Two circles have the same center O. Point X is the midpoint of segment OP. What is the ratio of the area of the circle with radius OX to the area of the circle with radius OP? Express your answer as a common fraction.

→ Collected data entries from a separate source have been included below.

N 0.668 2.004 8.112
N 7.347 2.004 8.112
Ti 5.343 2.672 8.112
Ti 12.023 2.672 8.112
N 3.34 3.34 8.112
N 10.019 3.34 8.112
Ti 1.336 4.008 8.112
Ti 8.015 4.008 8.112
N 6.011 4.676 8.112
N 12.691 4.676 8.112
Ti 4.008 5.343 8.112
Ti 10.687 5.343 8.112
N 2.004 6.011 8.112
N 8.683 6.011 8.112
Ti 0 6.679 8.112
Ti 6.679 6.679 8.112
N 4.676 7.347 8.112
N 11.355 7.347 8.112
Ti 2.672 8.015 8.112
Ti 9.351 8.015 8.112
N 0.668 8.683 8.112
N 7.347 8.683 8.112
Ti 5.343 9.351 8.112
Ti 12.023 9.351 8.112
N 3.34 10.019 8.112
N 10.019 10.019 8.112
Ti 1.336 10.687 8.112
Ti 8.015 10.687 8.112
N 6.011 11.355 8.112
N 12.691 11.355 8.112
Ti 4.008 12.023 8.112
Ti 10.687 12.023 8.112
N 2.004 12.691 8.112
N 8.683 12.691 8.112
N -0.001 0.001 10.222
N 6.677 0.004 10.236
Ti 11.366 0.643 10.238
Ti 4.638 0.65 10.221
Ti 0.685 1.959 10.246
Ti 7.373 2.007 10.222
N 5.338 2.672 10.235
N 12.023 2.671 10.243
Ti 3.298 3.337 10.233
Ti 9.984 3.329 10.23
Ti 6.047 4.686 10.213
Ti 12.734 4.685 10.217
N 4.007 5.338 10.238
N 10.689 5.336 10.238
Ti 1.982 6.025 10.216
Ti 8.662 6.023 10.221
Ti 11.349 7.344 10.223
Ti 4.671 7.35 10.223
Ti 0.693 8.671 10.221
Ti 7.376 8.669 10.22
N 5.344 9.352 10.237
N 12.025 9.362 10.25
Ti 3.313 10.045 10.223
Ti 9.995 10.036 10.224
Ti 6.025 11.348 10.225
Ti 12.715 11.395 10.246
Ti 8.704 12.692 10.224
N 2.671 1.332 10.275
N 9.361 1.332 10.272
N 1.332 3.999 10.271
N 8.015 4.012 10.256
N 6.672 6.686 10.256
N 13.351 6.687 10.255
N 2.679 8.018 10.255
N 9.359 8.017 10.258
N 1.33 10.689 10.275
N 8.013 10.688 10.262
N 4.004 12.02 10.266
N 10.696 12.018 10.263
Ti 1.982 12.699 10.261
Ti 5.341 2.675 12.204
Ti 12.015 2.669 12.211
Ti 4.007 5.345 12.216
Ti 10.687 5.351 12.216
Ti 12.019 9.342 12.221
Ti 5.345 9.35 12.215
Ti 6.68 13.351 12.211
N 4.704 0.674 12.317
N 11.355 0.686 12.301
N 0.658 2.02 12.333
N 7.33 2 12.334
N 5.982 4.674 12.305
N 12.661 4.674 12.309
N 2.016 6.006 12.285
N 8.697 6.009 12.295
N 4.679 7.344 12.311
N 11.352 7.345 12.319
N 0.659 8.687 12.284
N 7.337 8.686 12.288
N 3.361 10.009 12.294
N 10.034 10.011 12.297
N 12.685 11.325 12.322
N 6.018 11.352 12.322
N 2.014 12.685 12.302
N 8.664 12.698 12.296
Ti 2.69 1.34 12.431
Ti 9.337 1.347 12.442
N 3.352 3.357 12.363
N 10.034 3.353 12.36
Ti 1.333 4.02 12.428
Ti 8.019 4.009 12.387
Ti 0.007 6.685 12.393
Ti 6.684 6.676 12.396
Ti 2.688 8.007 12.409
Ti 9.357 8.017 12.417
Ti 8.012 10.676 12.429
Ti 4.018 12.019 12.417
Ti 10.669 12.028 12.399
Ti 1.349 10.663 12.453
Ti -0.001 13.352 12.788
O 2.693 7.948 14.333
O 10.62 12.079 14.347
O 2.885 1.279 14.409
O 9.411 1.298 14.412
O 1.056 4.216 14.388
O 7.749 4.196 14.361
O 6.595 6.793 14.391
O 13.302 6.818 14.364
O 9.315 8.027 14.354
O 1.429 10.539 14.403
O 8.037 10.628 14.384
O 4.053 12.001 14.357
O 13.335 13.331 14.432
H 5.604 2.237 14.884
H 7.3 1.885 15.209
H 12.364 2.266 15.166
C 6.813 3.972 15.193
C 0.168 4.046 15.29
H 0.685 1.965 15.438
C 10.013 1.347 15.54
C 6.475 2.539 15.484
C 6.141 6.354 15.492
C 12.826 6.436 15.478
C 10.972 12.398 15.517
C 3.405 1.269 15.565
H 10.071 3.478 15.642
C 2.413 7.982 15.574
C 9.049 8.091 15.594
C 8.208 10.463 15.632
C 4.319 12.289 15.564
C 13.24 2.643 15.709
C 1.588 10.35 15.65
H 12.35 10.812 15.747
H 3.269 3.394 15.755
C 6.1 4.992 15.838
H 11.666 8.19 15.811
C 12.817 5.096 15.893
H 3.416 6.124 15.916
H 5.633 10.638 15.857
H 10.047 6.24 15.969
H 4.949 8.056 15.978
H 7.27 12.35 16.028
C 4.096 0.185 16.135
C 10.736 0.299 16.097
H 0.82 12.306 16.069
H 1.698 6.095 16.244
C 1.973 9.129 16.232
C 8.611 9.26 16.233
C 9.876 2.634 16.308
H 8.331 6.211 16.292
C 2.597 6.707 16.34
C 11.569 11.298 16.333
C 3.225 2.511 16.395
C 9.229 6.828 16.384
C 12.316 7.516 16.375
C 4.836 11.154 16.395
H 6.179 2.386 16.522
C 5.67 7.394 16.462
H 4.031 10.425 16.527
H 10.793 10.55 16.521
C 7.952 11.654 16.515
C 1.348 11.503 16.583
H 8.849 2.752 16.662
H 5.507 4.717 16.702
H 6.529 8.015 16.728
H 13.172 8.105 16.719
H 8.887 12.19 16.691
H 12.995 2.573 16.77
H 12.254 4.858 16.787
H 2.237 2.502 16.856
H 2.306 11.889 16.935
H 11.156 0.462 17.081
H 4.417 0.312 17.162
H 3.961 2.581 17.195
H 10.546 2.671 17.165
H 11.798 7.131 17.248
H 1.892 9.066 17.311
H 8.578 9.232 17.316
H 11.971 11.646 17.28
H 2.761 6.895 17.4
H 5.236 6.965 17.362
H 9.404 7.02 17.442
H 5.189 11.475 17.373
H 0.81 11.159 17.467
H 7.554 11.356 17.485
O 1.611 4.3 18.649
C 1.216 5.18 19.273
N 0.761 7.922 19.259
O 10.943 5.919 19.586
C 12.018 6.203 19.882
Mo 0.537 6.702 20.4
H 3.162 6.253 21.934
C 2.117 6.381 22.171
H 1.863 8.6 22.197
C 1.442 7.618 22.343
H 1.412 4.276 22.49
C 1.196 5.335 22.515
C 0.09 7.327 22.674
H 11.19 5.615 22.78
C 13.319 5.904 22.825
H 12.676 8.051 22.889
H 12.125 4.129 22.983
C 12.079 5.186 23.245
H 11.944 5.256 24.327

I got so confused so I drew a pic....

IDK what to do from there...

tommarvoloriddle Aug 30, 2019

#1**+3 **

**Two circles have the same center O. **

**Point X is the midpoint of segment OP. **

**What is the ratio of the area of the circle with radius OX to the area of the circle with radius OP?**

\(\begin{array}{|rcll|} \hline A_1 &=& \pi \times OX^2 \\ A_2 &=& \pi \times OP^2 \\ \hline \dfrac{A_1}{A_2} &=& \dfrac{\pi\times OX^2} {\pi\times OP^2} \\\\ \dfrac{A_1}{A_2} &=& \dfrac{ OX^2} { OP^2} \quad | \quad OP = 2\times OX \\\\ \dfrac{A_1}{A_2} &=& \dfrac{ OX^2} { \left(2\times OX \right)^2} \\\\ \dfrac{A_1}{A_2} &=& \dfrac{ OX^2} { 4\times OX^2} \\\\ \mathbf{\dfrac{A_1}{A_2}} &=& \mathbf{ \dfrac{1} { 4 } } \quad \text{ or } \quad \mathbf{\dfrac{A_1}{A_2}} = \mathbf{ \left(\dfrac{1}{2}\right)^2 }\\ \hline \end{array}\)

heureka Aug 30, 2019